---------- SOURCE PASSAGE

Money needs can strike anytime. While most people think of personal loans first, smarter alternatives like Loan Against Mutual Funds (LAMF) can help you access funds without liquidating your investments. Mutual funds are typically viewed as long-term investment tools, but they can also be used to secure short-term loans. A Loan Against Mutual Funds (LAMF) allows you to borrow money without having to sell your investments. With the rise of digital platforms, accessing LAMF has become easier and more convenient for those in need of quick liquidity while still staying on track with their long-term financial plans. However, like any loan, it carries certain risks. Think of it like pledging gold—you still own the asset, but the lender places a hold on it, meaning you can’t redeem or switch those mutual fund units until the loan is fully repaid.
– How Much Can You Borrow with LAMF?
You can borrow up to 50% of the value of your equity mutual funds.
For debt or liquid funds, the loan amount can go up to 75–90% of the fund value.
ELSS (Equity Linked Savings Scheme) units that are still within the three-year lock-in period are not eligible to be pledged for a loan.
When it comes to hybrid funds, treatment varies by lender. Some consider them as equity funds regardless of their actual equity allocation, while others classify debt-heavy hybrid funds as debt. It’s important to clarify how your specific hybrid fund will be treated before applying for the loan.
– Why Not Just Opt for a Personal Loan?
Personal loans typically come with higher interest rates ranging from 12% to 24% and require you to pay fixed EMIs. In contrast, a Loan Against Mutual Funds (LAMF) is a secured loan, meaning it’s less risky for the lender. That’s why the interest rates are usually lower, generally around 9% to 11%, and occasionally up to 15%.
Another advantage is flexibility. Most LAMFs work like an overdraft facility you only pay interest on the amount you actually use, not the entire sanctioned limit. While some lenders do offer term loans for 12 to 36 months, these are less common.
The takeaway? If you hold mutual funds and need short-term liquidity, LAMF can be a more cost-effective and flexible alternative to a personal loan.
– What Happens If the Market Drops?

--------------------

WHAT IS BEING ASKED
List every percentage or percentage range in the passage on loans against mutual funds above, in order of appearance, with what each one specifies.

---------- DATASET EXTRACT

{"compound": "cubic indium digermanate", "lab value": "In2Ge2O7 (C2/m): band gap = 4.43 eV", "method": "HSE06", "calculated band gap [eV]": 3.17}
{"compound": "calcium astatide", "space_group": "P3̄m1", "method": "PBEsol", "calculated band gap [eV]": 2.90}
{"compound": "Co₂Hf₃Ni₃", "space_group": "P6̄2m", "method": "r²SCAN", "average volume per atom [A^3/atom]": 14.3}
{"compound": "AlFeH₆Na", "space_group": "P312", "system": "biaxially strained by +0.75% in the (0001) plane", "method": "PBEsol", "remark": "doubtful", "harmonic mean of the directional hole effective masses [m_0]": 7.352}
{"compound": "Li₂S₄Te", "space_group": "I4̄2m", "method": "HSE06", "calculated E_g (direct) [eV]": 2.832}
{"compound": "ZnTaNbSb3", "space_group": "I212121", "method": "PET-OMat-S (machine-learned potential)", "bulk modulus B_0 [GPa]": 115}
{"compound": "F₃In₂P₃Sc₂", "space_group": "C2", "method": "GW (G₀W₀@r2SCAN)", "median energy of optical transitions [eV]": 4.497}
{"compound": "NbO₁₀Ta₃", "space_group": "Cm", "system": "biaxially strained by -0.8% in the (001) plane", "method": "HSE06", "calculated E_g (direct) [eV]": 3.549, "total energy per atom referenced to zero strain [meV atom⁻¹]": 3.274, "average in-plane stress (tensile positive) [GPa]": -4.298}
{"compound": "Mn3Ir", "space_group": "I4/mmm", "system": "+2.4% biaxial strain in the (001) plane", "lab value": "unstrained Mn3Ir (L12 (AuCu3 type), Pm-3m): band gap = 0 eV (metallic, no gap)", "method": "SOGGA11", "calculated band gap [eV]": 0.00}
{"compound": "GeS₆SnZn₂", "space_group": "R3", "method": "r2SCAN+D3(BJ)", "average volume per atom [A^3/atom]": 20.0}
{"compound": "Hf₈Zn", "space_group": "I4/mmm", "system": "at 2 GPa", "method": "r²SCAN", "average volume per atom [A^3/atom]": 20.9}
{"compound": "thortveitite-type magnesium diarsenate", "space_group": "C2/m", "method": "PBEsol0", "calculated E_g (direct) [eV]": 6.049, "median energy of optical transitions [eV]": 13.33}
{"compound": "Al₇NP₆", "space_group": "R3m", "method": "PBEsol", "formation energy per atom [eV/atom]": -0.55}
{"compound": "AlNi", "space_group": "C2/m", "system": "biaxially strained by -1.5% in the (001) plane", "lab value": "unstrained AlNi (Pm-3m): volume = 11.96 Å³/atom (diffraction)", "method": "r²SCAN", "average volume per atom [A^3/atom]": 12.4}
{"compound": "Sc2NiAlO6", "space_group": "R3", "method": "AM05", "magnetization M [μ_B/atom]": 0.10}
{"compound": "LiLuNiSn", "space_group": "F-43m", "method": "PBEsol", "bulk modulus B_0 [GPa]": 95}
{"compound": "SrCo3", "space_group": "R-3m", "system": "on the lattice of SrCu3", "method": "HSE12s", "calculated band gap [eV]": 0.00}
{"compound": "CsK₃S₂", "space_group": "P4̄m2", "method": "vdW-DF-C09", "average volume per atom [A^3/atom]": 35.3}
{"compound": "Ag₃AuPd₄Pt", "space_group": "Imm2", "system": "+1.12% shear, axes [001] and [100]", "method": "EAM (force field)", "total energy per atom referenced to zero strain [meV atom⁻¹]": 0.383, "shear stress component [GPa]": 0.704}
{"compound": "Au₄BiIn₂Sb", "space_group": "Amm2", "method": "vdW-DF", "calculated band gap [eV]": 0.00}
{"compound": "As₂Cu₃Na₃S₆Se₂", "space_group": "P1", "method": "PBEsol", "ρ_calc [g/cc]": 3.612, "average nearest-neighbor distance ⟨d_NN⟩ [Å]": 2.340, "length of lattice vector a [Å]": 6.373, "b-axis lattice constant [Å]": 6.387, "lattice constant c [Å]": 8.592, "⟨d_NN⟩ (As site, 4-fold coordination) [Å]": 2.263}
{"compound": "Co₂Fe₉Pt", "space_group": "P4/mmm", "method": "LDA", "M_orb for the most magnetic atomic species [μB]": 0.060, "Poisson's ratio (Voigt–Reuss–Hill average)": 0.315, "longitudinal wave velocity of the polycrystalline aggregate [km/s]": 5.921, "transverse elastic wave velocity in the polycrystal [km/s]": 3.077, "Debye temperature derived from elastic moduli [K]": 460.1}
{"compound": "CuPd₅Ti₂", "space_group": "I4/mmm", "method": "MACE-MPA-0 (machine-learned potential)", "lowest zone-center optical phonon frequency (negative if imaginary) [cm^-1]": 70.10}
{"compound": "Ga₅La₃Ni", "space_group": "P6̄2m", "method": "PBEsol", "average volume per atom [A^3/atom]": 21.3}
{"compound": "SrCoPdO6", "space_group": "P-31m", "system": "+2% uniaxial strain along [0001]", "method": "HSEsol", "remark": "doubtful", "magnetization M [μ_B/atom]": 0.11}
{"compound": "CuEuHS", "space_group": "P4/nmm", "method": "PBEsol", "average volume per atom [A^3/atom]": 14.6}
{"compound": "η-AuSn₄", "space_group": "Ccce", "system": "uniaxial strain ∥ [100]: +3.6%", "method": "r²SCAN", "maximum first-shell Au–neighbour separation r_max [Å]": 2.921, "average lateral strain [%]": -1.213}
{"compound": "Y2PdAg", "space_group": "Fm-3m", "method": "r2SCAN-L", "formation energy per atom [eV/atom]": -0.55}
{"compound": "Al₂InN₄Sc", "space_group": "P3m1", "system": "cell parameters taken from InGaAl₂N₄", "method": "GW (G₀W₀@HSE06)", "calculated band gap [eV]": 3.22}
{"compound": "Ca2Mg2SiGe", "space_group": "Pmc21", "method": "r²SCAN", "median energy of optical transitions [eV]": 2.545}
{"compound": "Ba2InO3F", "space_group": "P4/nmm", "method": "PBEsol", "average volume per atom [A^3/atom]": 17.1}
{"compound": "Ca2LaBiO6", "space_group": "C2/m", "method": "PBEsol", "remark": "without LO-TO splitting", "highest-frequency Γ mode without LO–TO splitting [cm^-1]": 606}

First-principles data

Calculations on AlAs2Ga3PSb [Pm, #6] (+1.5% biaxial strain parallel to (001)) with GGA-PBEsol yield an energy relative to the unstrained cell of 4.494 meV/atom and a mean in-plane stress, positive in tension of 2.111 GPa.
Calculations on sinoite (disilicon dinitride oxide) ((010) biaxial strain, ε∥ = -3%, ε⊥ = 0) with PET-OMat-S (machine-learned potential) yield an energy relative to the unstrained cell of 23.67 meV/atom and a mean in-plane stress, positive in tension of -10.45 GPa.
With r²SCAN, we obtain for Al2GaIn2N8Y3 [Cm, #8] (uniaxial [100] strain of +2.4%) an energy relative to the unstrained cell of 2.518 meV/atom and a uniaxial stress, positive in tension of 1.467 GPa.
With GGA-PBEsol, we obtain for Al4As2PSb [R3m, #160] ([0001] axis strained by +1%, remaining dimensions unchanged) an energy relative to the unstrained cell of 0.959 meV/atom and a uniaxial stress, positive in tension of 1.344 GPa.
With PET-OMAD-S (machine-learned potential), we obtain for Ga3AlO6 [R3] (-3% biaxial strain in the (0001) plane) an energy relative to the unstrained cell of 25.69 meV/atom and a mean in-plane stress, positive in tension of -14.99 GPa.
Calculations on α-quartz silicon dioxide [P3221, #154] (+1% biaxial strain parallel to (0001)) with PET-OMAD-S+D3(BJ) (machine-learned potential) yield an energy relative to the unstrained cell of 0.618 meV/atom and a mean in-plane stress, positive in tension of 0.795 GPa.
Calculations on PtSiZr [Pnma, #62] (-1.5% biaxial strain parallel to (001)) with GGA-PBEsol yield an energy relative to the unstrained cell of 8.613 meV/atom and a mean in-plane stress, positive in tension of -5.795 GPa.
With MACE-MPA-0 (machine-learned potential), we obtain for AsK4PZn [R3m, #160] (uniaxial [11-20] strain of +3%) an energy relative to the unstrained cell of 2.250 meV/atom and a uniaxial stress, positive in tension of 0.657 GPa.
With MACE-MPA-0 (machine-learned potential), we obtain for Ga2AlPAs2 [C2] (+2.25% biaxial strain in the (001) plane, other dimensions held) an energy relative to the unstrained cell of 11.60 meV/atom and a mean in-plane stress, positive in tension of 3.433 GPa.
With PET-OMAD-S (machine-learned potential), we obtain for β′-RuTa (uniaxial [100] strain of +3.6%) an energy relative to the unstrained cell of 9.251 meV/atom and a uniaxial stress, positive in tension of 2.082 GPa.
With PET-MAD-S 1.6 (machine-learned potential), we obtain for Ba2O8Si2Zr [P4bm, #100] ((001) biaxial strain, ε∥ = +3%, ε⊥ = 0) an energy relative to the unstrained cell of 21.38 meV/atom and a mean in-plane stress, positive in tension of 7.086 GPa.
Calculations on GeSi3TaTi3 [Pmm2, #25] (-2.4% biaxial strain parallel to (001)) with MACE-MPA-0 (machine-learned potential) yield an energy relative to the unstrained cell of 8.699 meV/atom and a mean in-plane stress, positive in tension of -4.094 GPa.
With EAM (force field), we obtain for Ta3W4 [R3, #146] (shear strain of +1.5% between the [1-100] and [11-20] directions) an energy relative to the unstrained cell of 1.359 meV/atom and a shear stress of 1.755 GPa.
Calculations on ordered Zr0.75Ti0.25O2 [Amm2, #38] (uniaxial [100] strain of -1.5%) with rigid-ion Morse (force field) (remark: doubtful) yield an energy relative to the unstrained cell of 2.024 meV/atom and a uniaxial stress, positive in tension of -4.034 GPa.
With r2SCAN+D3(BJ), we obtain for CdPSe3 [R-3, #148] (+1% biaxial strain parallel to (0001)) an energy relative to the unstrained cell of 1.488 meV/atom and a mean in-plane stress, positive in tension of 1.079 GPa.
Calculations on FePt [R-3m, #166] (shear strain of +4.5% between the [0001] and [1-100] directions) with SevenNet-l3i5 (machine-learned potential) yield an energy relative to the unstrained cell of 5.382 meV/atom and a shear stress of 2.607 GPa.
Calculations on MgO3Zn2 [Cmc21, #36] (+3% biaxial strain parallel to (001)) with GGA-PBE yield an energy relative to the unstrained cell of 12.98 meV/atom and a mean in-plane stress, positive in tension of 5.435 GPa.
Calculations on In5GaAs6 [Cm] (+2.4% biaxial strain in the (001) plane) with r²SCAN yield an energy relative to the unstrained cell of 11.60 meV/atom and a mean in-plane stress, positive in tension of 2.766 GPa.
With PET-MAD-S 1.6 (machine-learned potential), we obtain for PbZrO3 (PZO) [Amm2, #38] (-3% biaxial strain parallel to (100)) an energy relative to the unstrained cell of 24.41 meV/atom and a mean in-plane stress, positive in tension of -9.713 GPa.
With SevenNet-l3i5 (machine-learned potential), we obtain for Ga2NP [P3m1, #156] ((0001) biaxial strain, ε∥ = +3%, ε⊥ = 0) an energy relative to the unstrained cell of 17.56 meV/atom and a mean in-plane stress, positive in tension of 5.658 GPa.
With GFN1-xTB (tight binding), we obtain for AlAs (aluminum arsenide) (-1.5% biaxial strain parallel to (001)) an energy relative to the unstrained cell of 2.450 meV/atom and a mean in-plane stress, positive in tension of -1.253 GPa.
Calculations on MgZnO2 [P3m1] (+3% biaxial strain in the (11-20) plane) with MACE-MPA-0 (machine-learned potential) yield an energy relative to the unstrained cell of 12.40 meV/atom and a mean in-plane stress, positive in tension of 5.414 GPa.
With SevenNet-0 (machine-learned potential), we obtain for CaF2-type Ga2Pt (-0.8% biaxial strain parallel to (001)) an energy relative to the unstrained cell of -0.264 meV/atom and a mean in-plane stress, positive in tension of 0.197 GPa.
Calculations on Li2NbO6Ta [R3, #146] (-0.75% biaxial strain parallel to (0001)) with SevenNet-l3i5 (machine-learned potential) yield an energy relative to the unstrained cell of 1.202 meV/atom and a mean in-plane stress, positive in tension of -2.216 GPa.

--------------------

SOLUTION TO THIS EXERCISE
- Up to 50%: the share of the value of equity mutual funds that can be borrowed
- Up to 75–90%: the share of the value of debt or liquid funds that can be borrowed
- 12% to 24%: the typical interest rates on personal loans
- Around 9% to 11%: the usual interest rates on a Loan Against Mutual Funds (LAMF)
- Up to 15%: the level that LAMF interest rates occasionally reach